Set the chicken breast halves one at a time on parchment or wax paper
Cover with a second sheet of paper and pound with a rolling pin or large heavy pan until the chicken is about 1/2" thick. Repeat with the other pieces of chicken, changing the paper as needed
Sprinkle each flattened piece of chicken with salt and pepper on both sides
Add the flour to a plate. If you are gluten intolerant, use a gluten free flour blend like Bob's Red Mill
Dredge each piece of chicken in the flour on both sides
Heat the butter and olive oil in a large sauté pan
Heat the pan over medium-high heat until the oil and butter are bubbling, being careful not to let it burn
Add the chicken pieces to the pan and sauté giving them room to cook.
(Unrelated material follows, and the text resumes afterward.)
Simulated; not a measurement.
{"formula": "VMn2Co5", "space_group": "I4/mmm", "property": "magnetic moments under pressure", "method": {"name": "r²SCAN, from cells of slightly less and more volume with the shape and atoms relaxed, at 0 K", "program": "dft", "known_error": "In our tests of r²SCAN on three strongly magnetic metals, the net moment's fall with pressure was within 12% of the measured one in two of them, but three times too small in YFe₂, and in 29 crystals whose d ln m/d ln V was 1 or more, another meta-GGA found no magnetic order in half, and typically differed by a factor of two in the rest."}, "notes": ["The remaining notes are on the crystal's structure and ground state.", "r²SCAN puts the magnetic metals Cr, Fe and Co too low in energy beside many of their compounds, so one that has been made can seem unstable, most of all where that element is among its competing phases.", "r²SCAN can give a metal moments that are too large, or that the real one lacks, and can choose the wrong order."], "structure": {"cell": {"a": 4.049, "c": 11.524}, "sites": [["V", "2a", 0, 0, 0], ["Mn", "4e", 0, 0, 0.2508], ["Co", "2b", 0, 0, 0.5], ["Co", "8g", 0, 0.5, 0.1192]], "relaxed_in": "r²SCAN", "starting_structure": "a calculated one from the Alexandria database"}, "values": {"log_moment_slope_with_log_volume": 0.78, "hydrostatic_bulk_modulus_GPa": 166}, "ground_state": {"method": "r²SCAN", "program": "dft", "energy_above_hull_meV_per_atom": 39, "magnetic_order": "ferrimagnetic"}, "notes_on_the_results": {"notes": ["With 2% less and more volume (steps of 0.02 in ln V), and the shape and atoms relaxed, in the same magnetic order, the pressure changes by +3.46 and −3.16 GPa, which is a bulk modulus of 166 GPa. Each 1% of volume changes a by 0.30% and c by 0.39%.", "The integral of the spin density's size, which is 2.20 μB per atom, changes by −1.59% when squeezed and by +1.52% when stretched, so d ln m/d ln V is 0.78. The net moment changes by −0.191 and +0.162 μB per formula unit."]}, "run_times": {"this_property": ["r²SCAN relaxation in a fixed cell, 5 runs (8 atoms, 864 k-points, spin-polarised): from 11 s (1 step) to 31 s (3 steps) on 16 vCPUs (Intel Xeon), summing to 1.9 min."]}}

You may have to cook them in batches
Sauté the chicken until it is a lovely golden brown and cooked through 3 - 4 minutes per side (or more if your pieces are thicker)
Remove the chicken from the pan to a plate and cover with foil to keep warm
To make the sauce - add the 1/2 cup of balsamic vinegar to the pan and boil, scraping up the brown bits in the pan with a spoon, until the vinegar has reduced by half (See the notes below for additional sauce ideas)
Once the vinegar has reduced, remove from the heat, taste, and adjust seasonings if needed
Place the chicken on top of a salad or your favorite side dish, drizzle with the sauce and enjoy!